25 January 2017

Spanish mobile application developer targeted by angels in January

2016 ended on a fairly encouraging note in terms of the aggregate value of angel investment in European companies, although the year as a whole followed the general pattern witnessed in global M&A, in that a decline was registered on 2015. However, although value could not reach the same heights as the previous year, it was still significantly higher than any other year on record, according to Zephyr, the M&A database published by Bureau van Dijk. Thus far 2017 has started fairly quietly; in January 2017 so far there have been 20 European angel investments worth a combined EUR 37 million. This is down on the 37 deals worth EUR 72 million which were announced in December 2016 and down from the 55 deals worth EUR 160 million signed off in January 2016. However, at the time of writing there are still 11 days to go until the end of the month, meaning that there is still a chance of some high value transactions being signed off and boosting both volume and value for the period. Given that many dealmakers may still be in the process of getting back to full speed after the traditionally quiet period over Christmas and New Year, it may take some time for activity to ramp up and provide a better indication of how the year is likely to shape up. Of the EUR 37 million invested so far in January, EUR 12 million is attributable to a single deal, which is the month’s largest overall.

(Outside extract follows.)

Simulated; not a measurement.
{"material": "P6₃/mmc PdTe(10-10) on P4₂/mnm RuIn₃(101)", "family": "metals on semiconductors and insulators", "design": {"substrate": "RuIn3", "film": "PdTe", "fit": 1}, "method": "One abrupt interface between two stoichiometric slabs in vacuum, at 0 K, with the film strained to the substrate. Indices are on the axes of each space group's standard setting. Each crystal was relaxed beforehand in r²SCAN+rVV10 in VASP. The learned potential PET-MAD ranked its faces and endings, and with D3 chose the arrangement, and but for magnetic metals and some other magnets set the film's thinning and inner displacements and each slab's far face, which DFT holds as they are. r²SCAN+rVV10 in our DFT code (PAW, 480 eV, dipole correction) relaxed up to 6 Å on each side of the interface, and the same atoms of each slab alone, for up to three pairs of endings. The values are those of the pair with the highest work of separation less the cost of its two cuts, which is the potential's less what the bare slabs gain in DFT. Band edges are those of the unstrained bulk crystals in HSE06, plus any spin–orbit shift from r²SCAN in VASP, lined up by the atoms' potentials in each slab's middle, and followed to the interface along any field there.", "check_against_measurements": {"summary": "The barriers were compared with published measurements on 249 pairs, whatever face was measured and with a pair's two barriers related by its measured gap, and were 0.45 eV off for electrons and 0.53 for holes (root mean square), with the largest misses on wide gaps. Their differences between two substrates under one metal beat predicting none, though for electrons only narrowly without the gaps of over 5 eV, but those between two metals on one substrate didn't: they were 0.44 eV off against 0.38, though 70% of those measured at 0.2 eV or more had the right sign. The works were compared with those of 62 pairs, mostly from liquid drops on ceramics or glass and then raised by 28% (the median by which the solid metals' calculated surface energies exceed their liquids' measured surface tensions), and were 0.76 J/m² too high on average, most of all on nitrides, SiC and diamond, and their differences were worse than predicting none (1.04 against 0.54 J/m²). The dipole is unchecked. Where two metals' barriers were calculated to differ by 0.65 eV or more, the measured difference was typically a third of that, so a ranking of metals is the calculation's, and may not hold in real contacts. The 25 electron barriers that were calculated at 0.6 eV or less, with 1.5 eV or more for holes, were 0.5 eV too low on average. About a fifth of the library was added after this comparison: most of its magnets, ordered alloys and semimetals, every crystal of over 24 atoms, and those with Pr, Nd or a noble gas. Eleven electron barriers with those metals, seven of them Cr's, were then 0.77 eV off, or 0.43 without Cr on BN, which was 2.2 eV too low. Three more were stopped unfinished.", "properties": {"electron barrier": {"bar": "missed, with an error in a change of substrate of 0.63 eV, against a bar of 0.40 and 1.31 for predicting no change", "least_change_taken_as_resolved": "0.65 eV"}, "hole barrier": {"bar": "missed, with an error in a change of substrate of 0.80 eV, against a bar of 0.40 and 1.71 for predicting no change", "least_change_taken_as_resolved": "0.8 eV"}}, "failed": {"a barrier's change between two metals on one substrate": "an error of 0.44 eV, against a bar of 0.40 and 0.38 for predicting no change", "work of separation": "an error in a change of 1.04 J/m², against a bar of 0.45 and 0.54 for predicting no change"}}, "known_limit": "Against measurements of liquid metals on crystals with a gap, this method's works of separation did worse than predicting no change. They are those of ideal, clean faces, and can be many times the measured ones, above all on diamond, SiC and nitrides.", "warnings": ["Nothing tests how far the two crystals would react in time, or whether this interface could be grown. Other faces, endings or oxygen contents can give very different values."], "caution": "Some of these results are doubtful; see the notes after them.", "substrate": {"formula": "RuIn3", "space_group": "P4_2/mnm", "lattice_lengths_A": [7.008, 7.008, 7.279], "face": "(101)", "cells_in_the_ending": 1, "outer_planes_before_relaxing": "In, In₂ at 0.5 Å, Ru₂ at 1.7 Å, In₂ at 2.1 Å (the cut goes through a plane of In₂, and leaves it partly filled, with In)", "on_the_relaxed_bare_face": "each element's outermost atom lies at a depth of 0.0 Å for In and 1.5 Å for Ru", "hse06_gap_eV": 0.56, "r2scan_rvv10_gap_without_spin_orbit_coupling_eV": 0.38, "spin_orbit_coupling_included": true, "bare_ionisation_energy_eV": 4.56, "bare_electron_affinity_eV": 4.0}, "film": {"formula": "PdTe", "space_group": "P6_3/mmc", "lattice_lengths_A": [4.17, 4.17, 5.708], "face": "(10-10)", "cells_in_the_ending": 1, "outer_planes_before_relaxing": "Te, Pd₂ at 1.2 Å, Te at 2.4 Å", "on_the_relaxed_bare_face": "each element's outermost atom lies at a depth of 0.0 Å for Te and 1.2 Å for Pd", "note": "The lattice lengths are the unstrained crystal's, and the bare levels the strained film's.", "bare_work_function_eV": 4.98}, "fit": "3 cells of PdTe(10-10) on 1 of RuIn₃(101), with [1-21-3] along [010], in 70.8 Å² and 128 atoms; the film is strained by +1.2% and −2.0% in the plane and +0.8% along its normal", "values": {"electron_barrier_eV": 0.24, "hole_barrier_eV": 0.32, "work_of_separation_J_per_m2": 1.83, "shortest_distance_across_A": 2.59, "interface_dipole_eV": 0.73}, "standard_errors": {}, "definitions": {"electron_barrier_eV": "The substrate's conduction edge less the Fermi level.", "hole_barrier_eV": "The Fermi level less the substrate's valence edge.", "work_of_separation_J_per_m2": "The energy to part the interface into two relaxed slabs, with the film still strained.", "shortest_distance_across_A": "The shortest distance between an atom of the substrate and one of the film.", "interface_dipole_eV": "How far joining raises the film's levels against the substrate's, from where a common vacuum level puts them."}, "search": ["the learned potential PET-MAD, with D3's dispersion, relaxed 48 placings of 3 pairs of endings, and has a work of separation of 1.83 J/m² for this one", "RuIn₃ ends, before relaxing and in one cell of its face, in In, In₂ at 0.5 Å, Ru₂ at 1.7 Å, In₂ at 2.1 Å (the cut goes through a plane of In₂, and leaves it partly filled, with In)", "PdTe ends, before relaxing and in one cell of its face, in Te, Pd₂ at 1.2 Å, Te at 2.4 Å"], "other_endings": ["in the same DFT with RuIn₃ ending in In, In at 0.5 Å, In at 1.1 Å, Ru₂ at 2.3 Å (the cut goes through a plane of In₂, and leaves it partly filled, with In), which ranks 0.06 J/m² behind: electron barrier 0.23 eV, hole barrier 0.33 eV, dipole +0.86 eV and work of separation 1.71 J/m², with a bare ionisation energy of 4.45 eV for RuIn₃ and Pd–In nearest across (its joined cell's furthest atom, of In, moved 2.99 Å; less sure, for states deep in a bare slab's gap and a rearranged joined cell)", "in the same DFT with RuIn₃ ending in In, In₂ at 0.4 Å, Ru₂ at 0.8 Å, In₂ at 2.0 Å (the cut goes through a plane of In₂, and leaves it partly filled, with In), which ranks 0.30 J/m² behind: electron barrier 0.10 eV, hole barrier 0.46 eV, dipole +1.09 eV and work of separation 1.57 J/m², with a bare ionisation energy of 4.35 eV for RuIn₃ and Te–Ru nearest across (its joined cell's furthest atom, of Te, moved 1.10 Å; less sure, for a field in a slab, states deep in a bare slab's gap and the start of a reaction or of mixing)"], "bonding": "shortest distance across 2.59 Å (Pd–In, the film's atom first); contacts within 1.17 times their covalent radii and 0.7 Å of both atoms' shortest: Pd–In 11.3 per nm² at 2.59–3.04 Å, Te–Ru 2.8 per nm² at 2.64–2.73 Å, Pd–Ru 1.4 per nm² at 2.94 Å, Te–In 5.6 per nm² at 3.11–3.26 Å", "structure": {"cell_A": [[7.008, 0.0, 0.0], [0.0, 10.104, 0.0], [0.0, 0.0, 53.76]], "symbols": "In In In Ru Ru In In In In In In Ru Ru In In In In In In Ru Ru In In In In In In Ru Ru In In In In In In Ru Ru In In In In In In Ru Ru In In In In In In Ru Ru In In In In In In Ru Ru In In In In In In Ru Ru In In In In In In Ru Ru In In In Te Pd Pd Te Te Pd Pd Te Te Pd Pd Te Te Pd Pd Te Te Pd Pd Te Te Pd Pd Te Te Pd Pd Te Te Pd Pd Te Te Pd Pd Te Te Pd Pd Te Te Pd Pd Te Te Pd Pd Te", "substrate_atoms": 80, "positions_from_the_learned_potential_A": [[3.63, 2.98, 7.41], [4.43, 6.13, 7.72], [6.03, 0.99, 7.65], [1.07, 0.02, 9.08], [2.44, 4.94, 9.02], [1.06, 2.72, 9.25], [2.29, 7.78, 9.23], [3.54, 0.64, 9.58], [6.98, 5.75, 9.42], [6.0, 8.73, 10.0], [4.6, 3.76, 10.25], [5.91, 1.49, 10.53], [4.61, 6.53, 10.49], [2.35, 5.33, 11.66], [1.09, 0.24, 11.7], [3.52, 8.26, 12.16], [0.01, 3.19, 12.21], [4.59, 1.06, 12.74], [5.92, 6.11, 12.74], [1.09, 4.87, 13.93], [2.41, 9.92, 13.93], [1.09, 7.62, 14.31], [2.42, 2.57, 14.31], [3.5, 5.63, 14.72], [0.0, 0.58, 14.72], [5.92, 3.63, 15.13], [4.59, 8.68, 15.13], [5.92, 6.38, 15.5], [4.6, 1.33, 15.5], [2.42, 0.09, 16.69], [1.09, 5.14, 16.69], [3.5, 3.01, 17.24], [0.0, 8.06, 17.24], [4.59, 5.92, 17.79], [5.92, 0.87, 17.79], [1.09, 9.73, 18.98], [2.41, 4.68, 18.98], [1.09, 2.38, 19.35], [2.42, 7.43, 19.35], [3.5, 0.38, 19.76], [0.0, 5.44, 19.76], [5.92, 8.49, 20.17], [4.59, 3.44, 20.17], [5.92, 1.14, 20.55], [4.6, 6.19, 20.55], [2.42, 4.95, 21.74], [1.09, 10.0, 21.74], [3.5, 7.87, 22.29], [0.0, 2.81, 22.29], [4.59, 0.68, 22.83], [5.92, 5.73, 22.83], [1.09, 4.49, 24.03], [2.41, 9.54, 24.03], [1.09, 7.24, 24.4], [2.42, 2.19, 24.4], [3.5, 5.24, 24.81], [0.0, 0.19, 24.81], [5.92, 3.25, 25.22], [4.59, 8.3, 25.22], [5.92, 6.0, 25.6], [4.6, 0.95, 25.6], [2.42, 9.8, 26.8], [1.1, 4.75, 26.78], [3.47, 2.63, 27.33], [0.05, 7.67, 27.31], [4.58, 5.55, 27.84], [5.94, 0.54, 27.85], [1.1, 9.36, 29.08], [2.4, 4.33, 29.05], [1.05, 2.03, 29.54], [2.52, 7.14, 29.48], [3.45, 0.04, 29.88], [6.99, 4.96, 29.74], [5.84, 8.1, 30.09], [4.39, 3.04, 30.3], [5.85, 0.7, 30.58], [4.68, 5.81, 30.53], [2.35, 5.16, 31.78], [1.04, 9.47, 31.82], [6.41, 2.46, 32.38], [3.72, 5.73, 46.35], [3.75, 3.21, 45.12], [6.03, 4.88, 45.12], [1.38, 4.05, 44.08], [4.89, 4.05, 42.72], [2.55, 4.88, 41.56], [4.9, 6.58, 41.56], [0.22, 5.73, 40.35], [3.73, 5.73, 39.15], [3.8, 3.15, 37.87], [6.09, 4.92, 38.0], [1.5, 4.13, 36.85], [5.03, 4.22, 35.59], [2.63, 4.92, 34.42], [3.74, 7.17, 32.98], [6.34, 5.98, 32.64], [6.06, 2.36, 46.35], [6.08, 9.95, 45.12], [1.36, 1.51, 45.12], [3.72, 0.68, 44.08], [0.22, 0.68, 42.72], [4.88, 1.51, 41.56], [0.23, 3.21, 41.56], [2.56, 2.37, 40.35], [6.06, 2.37, 39.15], [6.02, 9.88, 37.94], [1.36, 1.54, 37.92], [3.63, 0.58, 36.75], [0.16, 0.59, 35.58], [4.9, 1.72, 34.55], [0.35, 3.29, 34.6], [2.58, 2.42, 33.25], [1.39, 9.1, 46.35], [1.41, 6.58, 45.12], [3.69, 8.25, 45.12], [6.06, 7.41, 44.08], [2.55, 7.41, 42.72], [0.21, 8.25, 41.56], [2.56, 9.95, 41.56], [4.9, 9.1, 40.35], [1.39, 9.1, 39.15], [1.32, 6.67, 37.94], [3.68, 8.16, 37.82], [6.0, 7.42, 36.64], [2.34, 7.4, 35.25], [7.01, 8.28, 34.1], [2.45, 9.88, 34.04], [4.96, 9.61, 32.9]], "relaxed_positions_A": [[3.63, 2.98, 7.41], [4.43, 6.13, 7.72], [6.03, 0.99, 7.65], [1.07, 0.02, 9.08], [2.44, 4.94, 9.02], [1.06, 2.72, 9.25], [2.29, 7.78, 9.23], [3.54, 0.64, 9.58], [6.98, 5.75, 9.42], [6.0, 8.73, 10.0], [4.6, 3.76, 10.25], [5.91, 1.49, 10.53], [4.61, 6.53, 10.49], [2.35, 5.33, 11.66], [1.09, 0.24, 11.7], [3.52, 8.26, 12.16], [0.01, 3.19, 12.21], [4.59, 1.06, 12.74], [5.92, 6.11, 12.74], [1.09, 4.87, 13.93], [2.41, 9.92, 13.93], [1.09, 7.62, 14.31], [2.42, 2.57, 14.31], [3.5, 5.63, 14.72], [0.0, 0.58, 14.72], [5.92, 3.63, 15.13], [4.59, 8.68, 15.13], [5.92, 6.38, 15.5], [4.6, 1.33, 15.5], [2.42, 0.09, 16.69], [1.09, 5.14, 16.69], [3.5, 3.01, 17.24], [0.0, 8.06, 17.24], [4.59, 5.92, 17.79], [5.92, 0.87, 17.79], [1.09, 9.73, 18.98], [2.41, 4.68, 18.98], [1.09, 2.38, 19.35], [2.42, 7.43, 19.35], [3.5, 0.38, 19.76], [0.0, 5.44, 19.76], [5.92, 8.49, 20.17], [4.59, 3.44, 20.17], [5.92, 1.14, 20.55], [4.6, 6.19, 20.55], [2.42, 4.95, 21.74], [1.09, 10.0, 21.74], [3.5, 7.87, 22.29], [0.0, 2.81, 22.29], [4.59, 0.68, 22.83], [5.92, 5.73, 22.83], [1.09, 4.49, 24.03], [2.41, 9.54, 24.03], [1.09, 7.24, 24.4], [2.42, 2.19, 24.4], [3.5, 5.24, 24.81], [0.0, 0.19, 24.81], [5.92, 3.25, 25.22], [4.59, 8.3, 25.22], [5.92, 6.0, 25.6], [4.6, 0.95, 25.6], [2.41, 9.81, 26.79], [1.1, 4.75, 26.76], [3.46, 2.62, 27.34], [0.07, 7.67, 27.31], [4.53, 5.55, 27.85], [5.95, 0.52, 27.86], [1.07, 9.35, 29.09], [2.38, 4.32, 29.07], [1.06, 2.0, 29.59], [2.48, 7.13, 29.58], [3.46, 0.04, 29.83], [6.94, 4.94, 29.68], [5.82, 8.06, 30.08], [4.38, 3.0, 30.33], [5.87, 0.65, 30.62], [4.64, 5.77, 30.59], [2.24, 5.06, 31.76], [1.14, 9.33, 31.81], [6.52, 2.51, 32.34], [3.78, 5.75, 46.36], [3.8, 3.23, 45.13], [6.08, 4.9, 45.13], [1.44, 4.07, 44.09], [4.94, 4.07, 42.73], [2.6, 4.9, 41.57], [4.95, 6.6, 41.57], [0.28, 5.76, 40.36], [3.78, 5.75, 39.16], [3.84, 3.18, 37.9], [6.13, 4.94, 37.93], [1.57, 4.16, 36.84], [5.06, 4.09, 35.56], [2.66, 4.83, 34.41], [3.21, 7.47, 32.51], [6.26, 5.81, 32.67], [6.11, 2.38, 46.36], [6.14, 9.97, 45.13], [1.41, 1.53, 45.13], [3.78, 0.7, 44.09], [0.27, 0.7, 42.73], [4.94, 1.53, 41.57], [0.28, 3.23, 41.57], [2.62, 2.39, 40.36], [6.12, 2.39, 39.16], [6.1, 9.93, 37.94], [1.41, 1.56, 37.9], [3.69, 0.59, 36.78], [0.26, 0.51, 35.54], [5.01, 1.6, 34.49], [0.43, 3.11, 34.69], [2.69, 2.35, 33.22], [1.44, 9.12, 46.36], [1.47, 6.6, 45.13], [3.75, 8.27, 45.13], [6.11, 7.44, 44.09], [2.61, 7.44, 42.73], [0.27, 8.27, 41.57], [2.62, 9.97, 41.57], [4.95, 9.12, 40.36], [1.45, 9.12, 39.16], [1.4, 6.69, 37.93], [3.76, 8.2, 37.91], [6.06, 7.44, 36.67], [2.4, 7.33, 35.18], [7.06, 8.17, 34.09], [2.51, 9.87, 34.1], [5.03, 9.5, 32.9]], "largest_force_eV_per_A": 0.057}, "notes_on_the_results": {"warnings": ["The slab of RuIn₃ carries a field, by which its levels are put 0.13 eV lower at the interface than in its middle. The values are less sure for that.", "Alone, the slab of RuIn₃ has states deep in its gap, as a face that isn't fully reconstructed does. Its bare levels, the dipole and the work may therefore be far from a real surface's, and so may the line-up where the crystals hardly bond.", "The joined cell has rearranged, moving an atom of Pd in PdTe by 2.6 Å, and another search could end elsewhere."]}, "run_times": ["structure search with the learned potential PET-MAD and D3 (128 atoms): 346 s on 16 vCPUs (AMD EPYC).", "r²SCAN+rVV10 potentials and edges of a bulk crystal in our DFT code (16 atoms): 7 s on 16 vCPUs (AMD EPYC).", "HSE06 band edges of a bulk crystal in our DFT code (16 atoms): 5 s on 60 vCPUs (AMD EPYC).", "r²SCAN+rVV10 relaxation of a slab in our DFT code, 7 runs (48 to 128 atoms): 51 to 590 s each on 16 vCPUs (Intel Xeon).", "r²SCAN+rVV10 single point of a slab in our DFT code, 3 runs (128 atoms): 255 to 444 s each on 60 vCPUs (AMD EPYC, Intel Xeon).", "r²SCAN+rVV10 single point of a slab in our DFT code, 4 runs (48 to 80 atoms): 128 to 381 s each on 16 vCPUs (Intel Xeon)."]}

This once again highlights the difference which a few big transactions can make and emphasises the point that if a few more deals of this level are announced between now and the end of the month, it can mean the difference between a disappointing month and a more promising one. January’s largest transaction featured German online mobile network operator connection data platform zeotap, which raised EUR 12 million via a Series B injection from Capnamic Ventures Verwaltungs, Iris Capital Management, New Science Ventures, HERE Global and angels Seth Schuler, Alex Pentland, Mark Grether and Thomas Duhr.

That deal targeted a software company, which is unsurprising as this is by far and away the sector which is most frequently targeted by angel investors. That being said, many of these involve software development, as opposed to software publishing. Nevertheless, transactions in this field make up a significant portion of January’s top deals. Within software, the companies which feature operate in a number of areas and utilise technology to provide solutions for innumerable problems. One example is Spanish company Celicity, which bills itself as something of a gluten-free social network. Essentially the firm’s application can be used by diners who follow a gluten-free diet to easily locate restaurants and eateries which are able to make allowances for their dietary requirements. On 17th January the firm received EUR 275,000 via a funding round led by an undisclosed family office, various unnamed business angels and undisclosed individuals. Of this amount, EUR 140,000 has already been invested, with the balance expected to follow over the course of the next few months.

As already referenced, software publishers are frequently targeted by angel investors; since the beginning of 2006 some 398 such deals have been announced worldwide. The largest of these was signed off in January 2016, when UK-based online mobile city navigational mapping application provider Citymapper received a EUR 36 million Series B injection from Benchmark Capital and Index Venture Management, as well as angel investors Yuri Milner, Tom Stafford and Michael Lynton. This was followed by another deal from the same month, when Babylon Healthcare Services brought in EUR 23 million from an investment group led by Investment AB Kinnevik and also including Hoxton Ventures, Demis Hassabis and Mustafa Suleyman. Other software providers to have attracted the attention of angel investors since the beginning of 2006 include German women’s fertility tracking application maker BioWink and UK text prediction app provider TouchType.

In conclusion, 2017 has started off more slowly than 2016, which, while it saw significant value invested in European angel investment deals, could not keep pace with 2015. That being said, it is still very early days and as we have seen in the past, it only takes a couple of significant injections to change the course of a month or year. Time will tell whether investors are willing to push values back to their former glories again this year.